Opening Access: The Reinvention of the Academic Book
On Tuesday, November 10, I was very happy to participate in an online conversation convened by the Association of American University Presses (AAUP) on the topic of "Opening Access: The Reinvention of the Academic Book." During the session, which was moderated by Jennifer Howard of the Chronicle of Higher Education, I discussed the Manifold Scholarship project and issues related to digital monographs with my fellow panelists Frances Pinter (Manchester University Press/Knowledge Unlatched), Peter Suber (Harvard University Berkman Center for Internet & Society), and Augusta Rohrbach (author of Thinking Outside the Book). An archived video of the session is below, along with descriptive information about the event. I'm grateful to the AAUP for this opportunity to discuss the project!
From AAUP:
Streamed live on Nov 10, 2015
How to publish the best possible scholarship in the best possible way is at the heart of AAUP members' consideration of the value of university presses and the future of the academic book.

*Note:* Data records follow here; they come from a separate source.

Estimates, from a fitted model

# ML-estimated thermal conductivity κ [W/m·K]; ML-estimated formation enthalpy per atom [eV/at.]; ML-estimated average volume per atom [Å³ per atom]; ML-estimated shear modulus G [GPa]
AlSe: 14 -0.98 24.3 18.1
CoBi2.8Sb0.2: 3.8 0.02 25.5 23.6
monoclinic CuScTe2O8 (P2/c, #13): 4.2 -1.69 12.07 60
Yb1.97Zn0.03O3: 4.9 -3.74 14.02 65
Mn2CaGa: 5.1 -0.23 19.34 35.8
Ca0.79Sr0.21F2: 4.2 -4.23 14.01 39.8
Cd6Mg3CsCl19: 1.0 -1.68 25.6 10.2
MgNaP: 4.5 -0.77 21.4 26.4
Ti6Tb2Dy4O21: 1.6 -3.63 11.89 96
NbCoS: 4.8 -0.75 13.98 84
Pr0.24Gd3.76Hf3O12: 2.0 -3.85 13.47 88
Cu3NbS3.81Se0.19: 3.5 -0.71 20.4 25.5
Gd3CrIn4O12: 2.9 -2.71 13.03 69
Pm-3m InH3: 12 0.34 13.55 15.1
CoZn3PrSb4: 9 -0.46 22.4 37.9
Tb3In2Se7I: 0.69 -1.49 26.6 23.5
K3AgTe2: 1.1 -0.97 39.9 7.3
BiCsTe2: 0.57 -0.63 40.3 14.4
Gd2S2.94Se0.06: 1.5 -2.33 22.4 37.4
Gd3GePO9: 1.9 -3.26 12.39 58
SrSi2Pt6: 22 -0.78 16.95 60
Sn2Lu2S7: 1.0 -1.31 22.1 30.9
Nd3Al5O12: 8 -3.62 11.36 102
P21/m AsCoYb2: 2.1 -0.83 21.3 32.6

# Values estimated by a neural network for known or invented materials (not calculations)

formula, symmetry, system, functional, ionization energy [eV]
Sr3SnO4, Pa-3, (100) surface, ML-r²SCAN+rVV10, 3.73
La₃GaOS₅, #62, (001) surface, ML-r²SCAN, 6.46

Estimates, from a fitted model

# ML-estimated Debye temperature Θ_D [K]; ML-estimated polycrystalline Young's modulus [gigapascals]; ML-estimated thermal conductivity κ [W/(cm K)]; ML-estimated volume per atom [Å³]; ML-estimated formation enthalpy [eV/atom]
VSe2Au 196 76 0.0142 18.92 -0.54
ScCoSn 356 145 0.0450 18.09 -0.56
Gd0.3Ce0.7Ni3 294 137 0.0498 14.67 -0.38
SrY2Si2 341 103 0.0439 26.4 -0.71
Co7Ta3 387 279 0.120 12.58 -0.21
HCo4O 431 178 0.176 9.10 -0.35
YFeGa 319 121 0.0457 18.81 -0.45
Nd3Mg0.5SiTe0.07S6.93 302 82 0.0096 22.2 -1.92
Mg3Al2Ti3O12 704 232 0.0396 10.14 -3.29
Fe3Pt5 (No. 38) 292 226 0.445 14.14 -0.25
CdBi2Te4 157 44.8 0.0087 32.8 -0.26
In3GaCN 302 131 0.056 17.38 0.12
Cs0.6K0.4Cl 167 20.9 0.0106 35.8 -2.28
Pr4Mg2Pd4Pt 194 69 0.108 22.1 -0.84
LaFe4N12 (Im-3) 530 167 0.084 11.05 0.02
ZnRuFe2Sb2 294 133 0.051 17.33 -0.16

There are two parallel streams of technological and cultural change that drive these debates: the model for access to scholarship (we might think of this as "who pays?") and the format or process for "publishing" scholarship (particularly in the long-form focused fields of the humanities and social sciences.) As University Press Week is celebrated, and as part of the Academic Book Week Great Debate series, AAUP is sponsoring an online discussion between thinkers and practitioners swimming in both streams.
Moderated by Jennifer Howard (Chronicle of Higher Education), the conversation will include Frances Pinter (Manchester University Press/Knowledge Unlatched), a publisher of both traditional print and innovative Open Access monographs; Peter Suber (Harvard University Berkman Center for Internet & Society), one of the foremost theorists of Open Access; Augusta Rohrbach (author of Thinking Outside the Book), a scholar of book culture embedded in a world of digital communications; and Matthew K. Gold (CUNY Graduate Center), who, with the team on the Manifold project, is transforming scholarly publications into living digital works.